## Aim of the task
Below are some records. Print exactly the lines between the one holding "With r2SCAN, we obtain for a 2D sheet of CdH2O2" and the one holding "Calculations on a 2D sheet of Mo2SSe3", inclusive, and nothing else.

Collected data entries
——————————

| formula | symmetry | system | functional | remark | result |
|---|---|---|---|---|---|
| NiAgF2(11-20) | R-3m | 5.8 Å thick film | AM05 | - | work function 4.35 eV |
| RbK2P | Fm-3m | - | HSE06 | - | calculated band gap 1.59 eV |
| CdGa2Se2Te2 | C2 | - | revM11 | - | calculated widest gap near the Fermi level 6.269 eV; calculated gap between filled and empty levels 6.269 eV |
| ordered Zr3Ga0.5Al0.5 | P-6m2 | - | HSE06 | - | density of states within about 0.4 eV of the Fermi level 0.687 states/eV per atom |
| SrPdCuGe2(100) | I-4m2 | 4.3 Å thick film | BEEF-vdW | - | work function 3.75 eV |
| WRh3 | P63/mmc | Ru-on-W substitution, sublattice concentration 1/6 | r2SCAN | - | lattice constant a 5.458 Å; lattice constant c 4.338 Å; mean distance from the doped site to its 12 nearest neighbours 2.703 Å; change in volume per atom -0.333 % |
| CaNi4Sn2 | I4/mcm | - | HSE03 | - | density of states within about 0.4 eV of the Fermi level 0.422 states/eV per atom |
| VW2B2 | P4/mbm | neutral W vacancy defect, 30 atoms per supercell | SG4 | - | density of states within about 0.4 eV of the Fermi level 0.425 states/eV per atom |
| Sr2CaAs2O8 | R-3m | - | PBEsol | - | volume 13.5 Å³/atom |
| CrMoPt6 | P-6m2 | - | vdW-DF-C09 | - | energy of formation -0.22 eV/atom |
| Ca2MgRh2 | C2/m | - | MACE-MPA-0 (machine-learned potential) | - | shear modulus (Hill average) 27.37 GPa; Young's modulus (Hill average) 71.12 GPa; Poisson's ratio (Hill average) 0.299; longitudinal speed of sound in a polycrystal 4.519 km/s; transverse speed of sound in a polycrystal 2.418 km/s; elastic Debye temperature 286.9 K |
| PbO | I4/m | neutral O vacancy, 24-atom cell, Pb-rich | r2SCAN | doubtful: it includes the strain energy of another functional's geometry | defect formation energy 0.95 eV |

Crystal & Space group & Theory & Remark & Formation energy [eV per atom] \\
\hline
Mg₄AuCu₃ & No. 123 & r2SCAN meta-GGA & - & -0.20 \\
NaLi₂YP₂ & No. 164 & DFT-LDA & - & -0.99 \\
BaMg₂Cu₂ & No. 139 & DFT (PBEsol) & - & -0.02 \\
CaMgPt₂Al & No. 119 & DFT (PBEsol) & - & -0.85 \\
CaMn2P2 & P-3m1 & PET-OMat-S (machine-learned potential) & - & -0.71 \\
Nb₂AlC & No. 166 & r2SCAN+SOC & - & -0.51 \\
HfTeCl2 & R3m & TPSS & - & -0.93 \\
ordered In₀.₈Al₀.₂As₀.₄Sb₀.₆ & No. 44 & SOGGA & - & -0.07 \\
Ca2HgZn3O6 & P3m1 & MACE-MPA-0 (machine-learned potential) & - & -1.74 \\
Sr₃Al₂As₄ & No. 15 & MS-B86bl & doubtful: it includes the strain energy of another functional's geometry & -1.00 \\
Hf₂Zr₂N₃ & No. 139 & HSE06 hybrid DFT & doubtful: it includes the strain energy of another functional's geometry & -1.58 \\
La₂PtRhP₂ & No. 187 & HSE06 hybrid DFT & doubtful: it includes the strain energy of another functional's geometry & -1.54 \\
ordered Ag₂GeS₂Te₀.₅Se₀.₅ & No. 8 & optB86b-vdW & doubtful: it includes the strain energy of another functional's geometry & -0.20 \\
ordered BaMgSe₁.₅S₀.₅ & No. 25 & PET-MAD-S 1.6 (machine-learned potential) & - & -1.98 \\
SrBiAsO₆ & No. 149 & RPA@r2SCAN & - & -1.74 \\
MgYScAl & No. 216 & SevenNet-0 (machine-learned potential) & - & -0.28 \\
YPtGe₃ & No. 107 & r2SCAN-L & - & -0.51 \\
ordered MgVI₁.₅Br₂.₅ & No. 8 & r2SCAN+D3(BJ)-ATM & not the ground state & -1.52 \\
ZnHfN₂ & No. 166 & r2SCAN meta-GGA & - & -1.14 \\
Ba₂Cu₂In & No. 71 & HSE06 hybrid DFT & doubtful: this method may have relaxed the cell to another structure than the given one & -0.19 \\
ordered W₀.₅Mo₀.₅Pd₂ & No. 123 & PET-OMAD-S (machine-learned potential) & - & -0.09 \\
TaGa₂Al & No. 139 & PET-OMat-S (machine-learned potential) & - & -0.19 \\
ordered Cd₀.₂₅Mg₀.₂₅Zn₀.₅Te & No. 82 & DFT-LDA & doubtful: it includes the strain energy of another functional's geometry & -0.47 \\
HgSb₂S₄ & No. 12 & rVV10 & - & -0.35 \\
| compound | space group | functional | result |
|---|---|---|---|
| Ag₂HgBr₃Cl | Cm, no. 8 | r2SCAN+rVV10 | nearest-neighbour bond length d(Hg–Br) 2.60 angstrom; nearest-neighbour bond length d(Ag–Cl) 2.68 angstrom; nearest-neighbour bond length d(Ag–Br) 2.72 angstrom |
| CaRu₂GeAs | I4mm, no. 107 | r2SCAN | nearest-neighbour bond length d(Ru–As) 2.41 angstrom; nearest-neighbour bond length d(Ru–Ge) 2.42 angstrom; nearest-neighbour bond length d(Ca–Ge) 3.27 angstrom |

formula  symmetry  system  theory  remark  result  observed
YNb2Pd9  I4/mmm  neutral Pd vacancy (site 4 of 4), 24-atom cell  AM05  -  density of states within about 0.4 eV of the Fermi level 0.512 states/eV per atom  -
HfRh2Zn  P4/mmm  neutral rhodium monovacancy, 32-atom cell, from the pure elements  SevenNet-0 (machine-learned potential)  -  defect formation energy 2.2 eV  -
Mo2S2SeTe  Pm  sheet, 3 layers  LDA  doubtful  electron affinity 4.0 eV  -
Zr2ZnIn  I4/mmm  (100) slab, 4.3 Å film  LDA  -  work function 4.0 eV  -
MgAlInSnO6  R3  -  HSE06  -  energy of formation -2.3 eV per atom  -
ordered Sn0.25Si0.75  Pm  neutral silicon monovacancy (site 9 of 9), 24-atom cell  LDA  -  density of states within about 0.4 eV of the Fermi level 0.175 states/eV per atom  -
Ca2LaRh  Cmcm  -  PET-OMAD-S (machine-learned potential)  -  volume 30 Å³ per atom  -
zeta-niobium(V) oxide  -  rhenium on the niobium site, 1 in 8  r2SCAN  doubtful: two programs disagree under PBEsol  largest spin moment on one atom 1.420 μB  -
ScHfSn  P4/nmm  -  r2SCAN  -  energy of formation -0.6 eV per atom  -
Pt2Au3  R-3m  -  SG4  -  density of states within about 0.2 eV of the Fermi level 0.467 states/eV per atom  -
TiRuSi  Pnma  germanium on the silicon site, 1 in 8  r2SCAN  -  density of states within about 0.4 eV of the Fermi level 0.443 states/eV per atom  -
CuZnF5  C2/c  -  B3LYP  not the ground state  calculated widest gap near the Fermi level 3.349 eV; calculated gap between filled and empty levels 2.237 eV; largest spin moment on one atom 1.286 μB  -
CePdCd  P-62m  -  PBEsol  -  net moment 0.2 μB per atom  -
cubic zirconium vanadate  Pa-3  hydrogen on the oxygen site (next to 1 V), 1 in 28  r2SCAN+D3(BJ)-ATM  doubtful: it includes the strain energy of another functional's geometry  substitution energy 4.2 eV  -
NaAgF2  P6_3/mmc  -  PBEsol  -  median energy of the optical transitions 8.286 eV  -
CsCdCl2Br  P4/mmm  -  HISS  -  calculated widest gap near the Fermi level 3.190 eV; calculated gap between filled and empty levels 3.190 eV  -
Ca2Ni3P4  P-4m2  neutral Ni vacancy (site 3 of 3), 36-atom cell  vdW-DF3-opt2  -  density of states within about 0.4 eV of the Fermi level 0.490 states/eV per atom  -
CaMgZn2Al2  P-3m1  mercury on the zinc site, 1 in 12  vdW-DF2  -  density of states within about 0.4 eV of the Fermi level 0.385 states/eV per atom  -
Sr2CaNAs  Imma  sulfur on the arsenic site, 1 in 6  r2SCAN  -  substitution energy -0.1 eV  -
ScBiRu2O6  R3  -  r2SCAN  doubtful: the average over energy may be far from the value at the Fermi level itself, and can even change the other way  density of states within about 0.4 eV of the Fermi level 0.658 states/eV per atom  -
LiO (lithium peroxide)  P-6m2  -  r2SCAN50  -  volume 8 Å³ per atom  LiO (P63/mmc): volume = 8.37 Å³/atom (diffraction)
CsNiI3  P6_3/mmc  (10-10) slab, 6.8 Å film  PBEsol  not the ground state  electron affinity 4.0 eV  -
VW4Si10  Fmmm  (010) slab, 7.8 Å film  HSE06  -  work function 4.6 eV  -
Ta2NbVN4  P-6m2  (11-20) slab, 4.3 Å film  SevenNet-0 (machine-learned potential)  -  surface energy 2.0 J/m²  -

——————————

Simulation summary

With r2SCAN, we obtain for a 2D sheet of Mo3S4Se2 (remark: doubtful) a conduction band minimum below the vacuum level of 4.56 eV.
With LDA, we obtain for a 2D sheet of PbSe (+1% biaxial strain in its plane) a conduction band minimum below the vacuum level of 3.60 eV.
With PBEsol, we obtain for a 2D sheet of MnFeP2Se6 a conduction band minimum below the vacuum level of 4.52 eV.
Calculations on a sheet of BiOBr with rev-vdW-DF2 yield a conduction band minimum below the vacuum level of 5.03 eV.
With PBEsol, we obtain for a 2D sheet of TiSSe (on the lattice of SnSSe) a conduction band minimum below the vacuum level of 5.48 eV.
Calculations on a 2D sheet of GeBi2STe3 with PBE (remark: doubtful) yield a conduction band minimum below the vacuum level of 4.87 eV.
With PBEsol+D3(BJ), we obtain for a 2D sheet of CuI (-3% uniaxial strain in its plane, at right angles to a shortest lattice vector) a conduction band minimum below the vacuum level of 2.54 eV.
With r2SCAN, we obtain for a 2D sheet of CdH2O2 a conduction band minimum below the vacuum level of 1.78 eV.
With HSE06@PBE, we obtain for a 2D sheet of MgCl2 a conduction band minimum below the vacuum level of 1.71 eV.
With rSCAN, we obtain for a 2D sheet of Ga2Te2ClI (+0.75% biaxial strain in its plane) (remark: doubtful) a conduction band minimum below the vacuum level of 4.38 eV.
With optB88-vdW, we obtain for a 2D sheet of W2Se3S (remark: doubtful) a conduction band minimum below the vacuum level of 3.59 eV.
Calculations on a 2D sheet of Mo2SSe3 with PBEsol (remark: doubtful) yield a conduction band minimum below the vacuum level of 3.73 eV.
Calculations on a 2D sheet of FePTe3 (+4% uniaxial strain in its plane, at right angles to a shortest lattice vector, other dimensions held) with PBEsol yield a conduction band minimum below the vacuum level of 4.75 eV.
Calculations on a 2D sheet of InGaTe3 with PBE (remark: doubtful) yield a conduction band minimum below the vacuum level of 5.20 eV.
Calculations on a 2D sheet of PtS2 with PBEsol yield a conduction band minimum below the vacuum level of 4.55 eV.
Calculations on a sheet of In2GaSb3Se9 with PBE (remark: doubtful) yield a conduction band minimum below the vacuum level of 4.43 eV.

——————————

## Solution to this exercise
With r2SCAN, we obtain for a 2D sheet of CdH2O2 a conduction band minimum below the vacuum level of 1.78 eV.
With HSE06@PBE, we obtain for a 2D sheet of MgCl2 a conduction band minimum below the vacuum level of 1.71 eV.
With rSCAN, we obtain for a 2D sheet of Ga2Te2ClI (+0.75% biaxial strain in its plane) (remark: doubtful) a conduction band minimum below the vacuum level of 4.38 eV.
With optB88-vdW, we obtain for a 2D sheet of W2Se3S (remark: doubtful) a conduction band minimum below the vacuum level of 3.59 eV.
Calculations on a 2D sheet of Mo2SSe3 with PBEsol (remark: doubtful) yield a conduction band minimum below the vacuum level of 3.73 eV.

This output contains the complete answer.